Friday, July 19, 2019
Albert Einstein :: biographies bio
Albert was born in 1879 on March 14 to Hermann and Pauline Einstein. Hermann ran an electrical technology business which was often on the verge of bankruptcy. Hermann's parents were Abraham and Hindel. Albert's parents moved around Europe several times while Albert was still living at home. He was born in Ulm, Germany. Two years Albert became a big brother when his sister Maja (Maria) was born, at this time his family was living at Munich. At the age of nine Albert entered a school in Munich called Luitpold. In school Albert got fairly good grades in his subject while he excelled in mathematics. However, he hated the school because success was based on memorization and obedience rather than how much a child knew.
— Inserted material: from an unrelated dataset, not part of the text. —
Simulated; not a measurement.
{"material": "amorphous SiO₂/largely crystalline HfO₂ with an oxide layer of 50% Gd and 50% Sc, at 3.6×10¹⁴ cations/cm²", "family": "thinner and thicker dipole layers between amorphous silica and largely crystalline hafnia", "design": {"dopant": "Gd", "codopant": "Sc", "share": 50, "cations": 4}, "added_cations_1e14_per_cm2": {"Gd": 1.81, "Sc": 1.81}, "method": "Learned potentials made this structure. NEP89 quenched the two films, and PET-MAD relaxed them, and then, with every mass set to 25 u, melted the middle of the stack at 5000 K, held it at 3200 K for 4.5 ps, cooled it to 1400 K in 9 ps and then to 100 K, and relaxed it. r²SCAN in VASP at 420 eV (PAW, Γ point, dipole correction) then relaxed it for up to 12 steps, towards 0.12 eV/Å. Atoms tagged 0 stayed where the potentials put them, and those tagged 2 moved as one body. A threshold shift is the vacuum step of a blank, which is the same stack with a layer of HfO₂, less this stack's. The learned potential is poor for open 4f shells, so it melted Y in place of Gd, and only the DFT relaxation tells the two apart. There Gd is trivalent, with its 4f electrons held in the core, so their levels are left out of the gap. Our DFT code has no PAW file of Eu, Gd or Yb with 4f in the core, so VASP calculated these cells. The undoped ones are our DFT code's. The blank's layer has as many cations as this one. What HSE06 adds to the blank is taken from a blank with eight. No cell was tested for whether bonds still join the silica to the hafnia.", "check_against_measurements": "At this dose the method failed its check. With La, Al and Y, mean shifts from the blank were 0.165 V off, where predicting no shift gives 0.166, though the three came out in the measured order. From the stack with no layer, which wasn't the check's zero, they were 0.05 V off. The measured values were interpolated or scaled from other doses, and the other elements and quantities are unchecked at this one. Measured with Gd alone, in other stacks: about −0.35 V from a cap of unknown dose, though +0.11 V without the gate's silicon overlayer (Caraveo-Frescas et al., Applied Physics Letters, 2012). Measured with Sc alone, in other stacks: −0.05 V for a whole film of its oxide, with fixed charge taken out (Adachi et al., ECS Transactions 11(4), 157, 2007).", "limits": "There is no silicon channel, gate metal or fixed charge, and the layer was put at the interface by hand. The potentials have no explicit long-range electrostatics. PET-MAD's energies favour large dipoles more than r²SCAN's do, so it probably exaggerates differences between layers. The slab's free faces can set its gap. The melt's height is fixed by an assumed volume for each oxide, which the added thickness mostly repeats.", "note": "This is one small glass. Its step scatters from glass to glass by 0.6 to 1.2 V, depending on the layer, so only the mean of many is a prediction. A state's shares are of its weight inside VASP's PAW spheres, and another division would give other shares.", "zero_of_the_shifts": "The blank only adds HfO₂ to HfO₂, which should shift nothing, yet its vacuum step lies 0.21 ± 0.05 V from that of the stack with no layer, for an unknown cause. So the zero of these shifts is unsure by about that much, and those from the blank were mostly more negative than the measured ones. This layer's mean shift is negative from the blank and positive from the stack with no layer, so the calculation doesn't show which way it moves a threshold.", "threshold_shift_of_all_cells_V": {"mean": -0.132, "standard_error": 0.083, "cells": 128, "mean_from_the_stack_with_no_layer": 0.081}, "r2SCAN": {"vacuum_step_hafnia_less_silica_eV": -1.527, "slab_gap_eV": 4.32, "highest_filled_state_shares": {"O": 0.93, "Si": 0.0, "Hf": 0.07, "Sc": 0.0, "Gd": 0.0}, "lowest_empty_state_shares": {"O": 0.12, "Si": 0.0, "Hf": 0.87, "Sc": 0.0, "Gd": 0.01}, "threshold_shift_V": 0.125, "largest_force_left_eV_per_angstrom": 0.186, "dopants": {"Gd": {"effective_coordination_number": 5.69, "oxygen_bond_angstrom": 2.379, "share_of_its_oxygens_on_Si": 0.38, "share_of_its_oxygens_on_Hf": 0.85}, "Sc": {"effective_coordination_number": 4.83, "oxygen_bond_angstrom": 2.044, "share_of_its_oxygens_on_Si": 0.27, "share_of_its_oxygens_on_Hf": 0.73}}, "Si_O_Si_bridges": 43, "oxygens_on_one_Si": 10, "O_O_bonds": 0}, "structure_from_the_learned_potentials": {"cell_angstrom": [10.5, 10.5, 28.0], "elements": "O O O Si O Si Si Si Si O O O Si O O Si O O Si O Si O O Si O Si O Si O Si O O O O O Si O O Si O Si O O O O O O Si O O O O O O O Si O Si Si Si Si O Si O O O O O Si O O O O Hf O Hf Hf O O O O O O O O O Hf Hf O O O Hf O Hf O O O O Hf O Hf O O O Hf O Hf Hf O O O O Hf Hf Hf O Hf Hf O Hf O O O Hf Hf Hf O O O Hf O Hf O O O O O O O O Hf O O O O O O Sc O Gd Gd Sc O O", "tags": "1010011110010111110000110000100011111101010100100001000111101011010101002212212212222111212111222221221121112122122111121111221212211121211112221111111111", "positions_angstrom": [[3.096, 5.425, 10.192], [8.64, 5.703, 7.67], [2.049, 9.764, 9.285], [5.654, 4.928, 6.861], [6.681, 10.021, 8.97], [6.085, 0.992, 9.244], [10.109, 3.838, 13.462], [2.923, 6.393, 11.517], [1.769, 4.901, 9.372], [6.353, 4.644, 8.307], [8.553, 8.902, 7.552], [0.606, 2.809, 12.61], [1.719, 0.686, 8.651], [8.436, 0.719, 12.176], [7.131, 6.165, 11.756], [9.355, 7.89, 13.945], [4.846, 1.045, 10.292], [0.425, 7.663, 13.929], [2.967, 1.622, 6.082], [2.766, 3.223, 5.771], [8.082, 9.222, 9.05], [2.188, 3.916, 8.14], [7.936, 7.881, 9.93], [0.678, 2.636, 10.942], [8.873, 7.211, 5.523], [7.969, 4.474, 8.517], [9.904, 9.843, 5.511], [2.728, 4.519, 6.725], [9.819, 4.634, 17.873], [0.227, 0.651, 6.052], [0.451, 7.987, 6.893], [4.494, 1.259, 5.589], [9.696, 2.235, 10.504], [9.101, 10.24, 9.803], [8.292, 4.56, 10.056], [2.776, 8.367, 9.494], [1.577, 1.623, 10.016], [6.296, 8.716, 11.79], [8.563, 2.838, 6.129], [3.471, 2.332, 12.227], [8.208, 5.837, 6.1], [7.299, 1.74, 9.996], [2.876, 1.287, 7.676], [8.934, 3.043, 14.329], [8.455, 3.114, 7.743], [5.592, 3.574, 5.995], [0.886, 4.138, 10.442], [9.53, 8.482, 6.339], [0.432, 0.506, 7.668], [6.58, 5.996, 6.052], [1.726, 0.815, 5.39], [2.074, 7.616, 10.782], [4.114, 5.325, 6.986], [0.811, 6.047, 8.679], [7.326, 1.817, 5.714], [7.548, 7.704, 11.5], [3.998, 9.986, 12.207], [4.414, 1.081, 11.862], [4.707, 8.654, 11.528], [1.43, 6.865, 7.427], [8.64, 1.061, 10.614], [1.761, 5.754, 6.276], [7.916, 4.75, 11.615], [9.345, 4.796, 12.389], [8.563, 4.352, 5.444], [4.21, 7.226, 12.148], [5.712, 1.647, 7.828], [4.324, 8.602, 9.946], [5.797, 2.002, 6.257], [8.777, 8.088, 12.444], [2.737, 7.598, 8.057], [9.898, 2.016, 5.748], [8.195, 3.028, 20.796], [9.669, 10.027, 22.181], [7.198, 9.883, 17.059], [9.67, 3.027, 22.181], [1.831, 8.277, 21.078], [4.189, 6.082, 17.24], [0.464, 4.775, 22.549], [2.944, 6.527, 20.793], [6.561, 4.838, 18.987], [5.665, 6.529, 20.6], [8.523, 1.278, 22.61], [3.272, 4.777, 22.608], [8.193, 6.53, 20.797], [2.444, 5.501, 12.767], [3.782, 3.528, 13.895], [2.735, 8.183, 17.138], [0.464, 8.278, 22.552], [7.047, 3.554, 12.234], [5.664, 10.028, 20.6], [5.837, 9.953, 18.518], [1.458, 6.424, 16.784], [0.205, 6.49, 18.43], [0.418, 3.026, 20.593], [5.713, 1.277, 22.556], [2.947, 3.028, 20.793], [8.524, 8.28, 22.61], [4.418, 3.026, 22.183], [1.884, 1.473, 18.886], [7.082, 1.279, 21.085], [3.271, 1.278, 22.606], [5.927, 8.328, 15.093], [4.854, 0.753, 17.316], [7.083, 4.778, 21.083], [8.511, 6.686, 14.759], [5.724, 6.629, 18.492], [7.827, 8.126, 16.228], [0.415, 10.026, 20.594], [7.177, 3.194, 16.909], [0.416, 6.528, 20.594], [8.525, 4.78, 22.609], [7.485, 1.948, 13.328], [7.08, 8.279, 21.086], [1.834, 4.776, 21.078], [5.283, 4.796, 14.245], [5.024, 6.518, 15.254], [2.906, 1.426, 17.112], [0.171, 4.762, 14.655], [4.415, 10.027, 22.184], [1.616, 8.013, 18.82], [7.05, 1.103, 15.079], [1.645, 4.802, 18.954], [2.666, 4.671, 17.19], [1.832, 1.278, 21.077], [9.669, 6.528, 22.181], [6.894, 8.186, 18.967], [5.713, 4.777, 22.554], [1.559, 2.982, 16.826], [4.416, 6.526, 22.184], [5.668, 3.027, 20.599], [5.896, 3.042, 18.406], [9.22, 7.308, 17.455], [8.901, 9.131, 14.908], [3.271, 8.277, 22.606], [6.667, 6.35, 16.67], [0.464, 1.278, 22.549], [6.863, 1.296, 18.927], [3.268, 7.486, 15.212], [9.639, 1.645, 17.66], [0.34, 2.882, 18.46], [2.943, 10.028, 20.794], [8.192, 10.028, 20.797], [5.712, 8.277, 22.559], [4.483, 8.45, 18.141], [4.033, 3.27, 17.795], [2.848, 4.683, 15.207], [7.94, 1.294, 16.899], [3.768, 1.961, 15.141], [8.636, 4.813, 16.035], [5.199, 0.071, 15.003], [1.608, 6.262, 14.506], [5.592, 1.209, 13.004], [2.556, 10.042, 16.54]]}, "structure_after_r2SCAN": {"cell_angstrom": [10.5, 10.5, 28.0], "elements": "O O O Si O Si Si Si Si O O O Si O O Si O O Si O Si O O Si O Si O Si O Si O O O O O Si O O Si O Si O O O O O O Si O O O O O O O Si O Si Si Si Si O Si O O O O O Si O O O O Hf O Hf Hf O O O O O O O O O Hf Hf O O O Hf O Hf O O O O Hf O Hf O O O Hf O Hf Hf O O O O Hf Hf Hf O Hf Hf O Hf O O O Hf Hf Hf O O O Hf O Hf O O O O O O O O Hf O O O O O O Sc O Gd Gd Sc O O", "tags": "1010011110010111110000110000100011111101010100100001000111101011010101002212212212222111212111222221221121112122122111121111221212211121211112221111111111", "positions_angstrom": [[3.103, 5.432, 10.13], [8.64, 5.703, 7.67], [2.113, 9.779, 9.28], [5.654, 4.928, 6.861], [6.681, 10.021, 8.97], [6.071, 0.982, 9.229], [10.097, 3.661, 13.456], [2.927, 6.368, 11.47], [1.759, 4.89, 9.364], [6.353, 4.644, 8.307], [8.553, 8.902, 7.552], [0.601, 2.684, 12.594], [1.719, 0.686, 8.651], [8.302, 0.705, 12.129], [7.224, 6.128, 11.782], [9.448, 7.699, 13.952], [4.825, 0.976, 10.278], [0.513, 7.46, 13.938], [2.967, 1.622, 6.082], [2.766, 3.223, 5.771], [8.082, 9.222, 9.05], [2.188, 3.916, 8.14], [7.985, 7.879, 9.94], [0.675, 2.601, 10.935], [8.873, 7.211, 5.523], [7.969, 4.474, 8.517], [9.904, 9.843, 5.511], [2.728, 4.519, 6.725], [9.875, 4.149, 17.853], [0.227, 0.651, 6.052], [0.451, 7.987, 6.893], [4.494, 1.259, 5.589], [9.678, 2.233, 10.506], [9.092, 10.257, 9.791], [8.351, 4.571, 10.04], [2.815, 8.371, 9.481], [1.55, 1.602, 9.994], [6.367, 8.641, 11.812], [8.563, 2.838, 6.129], [3.223, 2.092, 12.168], [8.208, 5.837, 6.1], [7.275, 1.763, 9.949], [2.876, 1.287, 7.676], [8.897, 2.844, 14.27], [8.455, 3.114, 7.743], [5.592, 3.574, 5.995], [0.913, 4.105, 10.45], [9.53, 8.482, 6.339], [0.432, 0.506, 7.668], [6.58, 5.996, 6.052], [1.726, 0.815, 5.39], [2.124, 7.641, 10.779], [4.114, 5.325, 6.986], [0.811, 6.047, 8.679], [7.326, 1.817, 5.714], [7.653, 7.662, 11.516], [4.139, 9.868, 12.269], [4.328, 0.979, 11.81], [4.792, 8.538, 11.494], [1.43, 6.865, 7.427], [8.605, 1.077, 10.585], [1.761, 5.754, 6.276], [7.978, 4.696, 11.603], [9.39, 4.685, 12.41], [8.563, 4.352, 5.444], [4.277, 7.113, 12.085], [5.712, 1.647, 7.828], [4.378, 8.58, 9.928], [5.797, 2.002, 6.257], [8.873, 8.055, 12.47], [2.737, 7.598, 8.057], [9.898, 2.016, 5.748], [8.246, 2.529, 20.631], [9.72, 9.528, 22.016], [7.192, 9.472, 16.911], [9.721, 2.528, 22.016], [1.882, 7.778, 20.912], [4.225, 5.638, 17.122], [0.516, 4.276, 22.383], [2.995, 6.028, 20.628], [6.602, 4.337, 18.825], [5.716, 6.03, 20.434], [8.574, 0.779, 22.444], [3.323, 4.278, 22.442], [8.244, 6.031, 20.632], [2.37, 5.478, 12.657], [3.886, 3.01, 13.882], [2.818, 7.723, 17.058], [0.515, 7.779, 22.386], [7.095, 3.486, 12.152], [5.715, 9.528, 20.435], [5.89, 9.501, 18.386], [1.536, 5.974, 16.693], [0.286, 5.994, 18.309], [0.469, 2.527, 20.428], [5.764, 0.778, 22.391], [2.998, 2.528, 20.627], [8.575, 7.78, 22.444], [4.469, 2.527, 22.018], [1.925, 0.989, 18.762], [7.133, 0.779, 20.92], [3.322, 0.779, 22.441], [5.983, 7.885, 15.028], [4.904, 0.392, 17.316], [7.134, 4.279, 20.918], [8.549, 6.458, 14.641], [5.774, 6.135, 18.356], [7.859, 7.71, 16.175], [0.466, 9.527, 20.429], [7.226, 2.707, 16.774], [0.467, 6.029, 20.429], [8.576, 4.281, 22.443], [7.377, 1.892, 13.311], [7.131, 7.78, 20.921], [1.885, 4.276, 20.912], [5.376, 4.316, 14.234], [5.075, 6.08, 15.152], [2.96, 0.976, 17.024], [0.166, 4.508, 14.696], [4.466, 9.528, 22.019], [1.667, 7.545, 18.707], [6.992, 0.709, 14.884], [1.722, 4.328, 18.803], [2.71, 4.205, 17.021], [1.883, 0.778, 20.912], [9.72, 6.029, 22.015], [6.956, 7.702, 18.789], [5.764, 4.277, 22.388], [1.609, 2.521, 16.703], [4.467, 6.027, 22.018], [5.719, 2.527, 20.434], [5.942, 2.513, 18.244], [9.247, 6.706, 17.315], [9.008, 8.855, 15.031], [3.322, 7.778, 22.44], [6.702, 5.899, 16.531], [0.515, 0.779, 22.383], [6.951, 0.81, 18.801], [3.344, 7.074, 15.136], [9.714, 1.16, 17.498], [0.386, 2.398, 18.316], [2.994, 9.528, 20.628], [8.244, 9.529, 20.632], [5.763, 7.778, 22.393], [4.559, 7.984, 18.026], [4.085, 2.847, 17.633], [2.886, 4.25, 15.03], [8.032, 0.813, 16.656], [3.757, 1.472, 15.1], [8.646, 4.516, 16.059], [5.165, -0.398, 14.838], [1.628, 5.959, 14.451], [5.407, 1.405, 12.988], [2.738, 9.579, 16.429]]}, "run_times": ["melt and quench of 2 cells with the learned potential PET-MAD, 64 runs (154 atoms): 2,725 to 5,747 s each on 4 vCPUs (AMD EPYC, Intel Xeon).", "r²SCAN relaxation in VASP, 128 runs (154 atoms): 889 to 4,118 s each on 16 vCPUs (AMD EPYC, Intel Xeon).", "HSE06 single point in VASP, 4 runs (154 atoms): 1,072 to 1,148 s each on 16 vCPUs (AMD EPYC, Intel Xeon)."]}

Then when Albert went home he studied mathematics, physics, and philosophy all on his own. Then later his teacher asked him to leave because Albert was causing the other students to loose respect for the teacher. At fifteen Albert took the teacher's advice and left mid term to be with his parents and sister in Italy. He renounced his German citizenship after enrolling in a cantonal school in Aarau, Switzerland. After he graduated from Aarau he entered the Federal Institute of Technology in Zurich, received his diploma and became a Swiss citizen. However, Albert had a difficult time holding down a full time job; he held many different part time jobs and it wasn't until he was offered a job with the Swiss Patent Office in Bern did he finally receive a regular salary. During one of his part time teaching positions his eye was caught by a young Serbian woman, Meleva Maric. She was the only woman in his physics class; yet Albert would not talk of marriage, even after she bore his daughter and gave it up for adoption. Once Albert was hired full time with the Swiss Patent Office in Bern he had enough money to begin thinking about marriage and he and Meleva were married in 1903. With this new job Albert had the time to write his thoughts down and to. Meleva gave birth to two sons Hans Albert in 1904 and Eduard in 1910. Hans would grow up and become a successful hydraulic engineer, while Eduard grew up being sick most of his life. In 1914 the German government offered Albert a position at the University of Berlin as well as a membership to the Prussian Academy of Sciences.